What you need to do | Only a number is wanted here: the count of lines in the entries below that contain the word "plane".

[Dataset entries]
*****
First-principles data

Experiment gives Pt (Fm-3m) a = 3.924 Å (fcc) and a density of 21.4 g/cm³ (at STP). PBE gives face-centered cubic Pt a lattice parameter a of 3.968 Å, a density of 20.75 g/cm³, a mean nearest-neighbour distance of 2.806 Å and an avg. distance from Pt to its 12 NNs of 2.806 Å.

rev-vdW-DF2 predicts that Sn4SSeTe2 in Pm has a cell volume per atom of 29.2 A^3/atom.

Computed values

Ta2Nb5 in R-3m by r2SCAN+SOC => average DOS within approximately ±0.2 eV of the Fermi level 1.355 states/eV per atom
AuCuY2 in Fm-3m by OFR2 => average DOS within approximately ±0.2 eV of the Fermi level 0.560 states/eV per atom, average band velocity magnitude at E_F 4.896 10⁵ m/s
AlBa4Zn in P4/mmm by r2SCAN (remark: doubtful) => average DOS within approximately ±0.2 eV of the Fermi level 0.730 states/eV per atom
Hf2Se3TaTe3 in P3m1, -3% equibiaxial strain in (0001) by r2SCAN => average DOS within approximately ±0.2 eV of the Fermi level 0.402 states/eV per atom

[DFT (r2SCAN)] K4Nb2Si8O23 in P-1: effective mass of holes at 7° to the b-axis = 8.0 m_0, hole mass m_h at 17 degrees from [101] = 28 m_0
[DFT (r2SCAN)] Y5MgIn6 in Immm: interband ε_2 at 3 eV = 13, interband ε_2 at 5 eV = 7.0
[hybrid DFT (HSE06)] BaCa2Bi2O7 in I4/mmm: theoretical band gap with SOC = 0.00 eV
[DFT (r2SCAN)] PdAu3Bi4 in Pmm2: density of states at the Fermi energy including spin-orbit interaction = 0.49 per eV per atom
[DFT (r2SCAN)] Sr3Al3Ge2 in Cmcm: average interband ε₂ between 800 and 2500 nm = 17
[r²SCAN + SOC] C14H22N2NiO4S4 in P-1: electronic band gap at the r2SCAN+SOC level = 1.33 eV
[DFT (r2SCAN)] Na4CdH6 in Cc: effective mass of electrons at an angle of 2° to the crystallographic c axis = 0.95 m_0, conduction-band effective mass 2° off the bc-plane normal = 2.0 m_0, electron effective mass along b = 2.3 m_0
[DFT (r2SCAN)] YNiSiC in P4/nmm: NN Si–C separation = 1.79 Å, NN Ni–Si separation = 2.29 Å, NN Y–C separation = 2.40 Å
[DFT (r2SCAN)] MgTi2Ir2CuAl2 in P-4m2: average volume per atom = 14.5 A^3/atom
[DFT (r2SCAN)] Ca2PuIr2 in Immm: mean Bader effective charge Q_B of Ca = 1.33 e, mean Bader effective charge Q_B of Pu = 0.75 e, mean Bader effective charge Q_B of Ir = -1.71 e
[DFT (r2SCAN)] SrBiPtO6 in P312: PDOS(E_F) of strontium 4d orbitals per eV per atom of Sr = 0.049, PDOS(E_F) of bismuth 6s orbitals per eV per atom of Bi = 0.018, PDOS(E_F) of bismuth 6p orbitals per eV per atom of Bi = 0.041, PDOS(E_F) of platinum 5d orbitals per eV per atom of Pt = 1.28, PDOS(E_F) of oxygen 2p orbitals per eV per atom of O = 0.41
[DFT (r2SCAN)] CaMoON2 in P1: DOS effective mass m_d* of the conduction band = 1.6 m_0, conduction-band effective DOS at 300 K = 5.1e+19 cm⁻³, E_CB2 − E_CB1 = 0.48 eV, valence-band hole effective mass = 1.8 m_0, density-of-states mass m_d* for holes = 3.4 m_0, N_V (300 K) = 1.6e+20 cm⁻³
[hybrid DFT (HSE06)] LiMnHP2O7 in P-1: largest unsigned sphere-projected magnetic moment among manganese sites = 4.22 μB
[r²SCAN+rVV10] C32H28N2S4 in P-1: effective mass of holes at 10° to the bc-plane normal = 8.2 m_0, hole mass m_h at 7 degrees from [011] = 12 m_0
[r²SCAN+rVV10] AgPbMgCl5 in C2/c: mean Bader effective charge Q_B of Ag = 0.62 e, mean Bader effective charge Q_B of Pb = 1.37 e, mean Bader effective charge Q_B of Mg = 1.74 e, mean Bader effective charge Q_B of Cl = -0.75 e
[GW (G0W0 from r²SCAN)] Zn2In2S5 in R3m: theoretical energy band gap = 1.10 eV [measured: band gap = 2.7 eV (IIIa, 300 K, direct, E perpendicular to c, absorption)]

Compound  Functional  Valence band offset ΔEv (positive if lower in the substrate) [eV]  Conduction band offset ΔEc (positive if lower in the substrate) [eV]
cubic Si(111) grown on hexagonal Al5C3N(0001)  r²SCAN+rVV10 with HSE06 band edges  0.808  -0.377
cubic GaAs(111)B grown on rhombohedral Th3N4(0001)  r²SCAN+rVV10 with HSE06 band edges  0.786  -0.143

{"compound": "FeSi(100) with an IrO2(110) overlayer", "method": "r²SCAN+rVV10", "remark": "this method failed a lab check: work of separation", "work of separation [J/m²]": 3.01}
*****
Result of the exercise | 2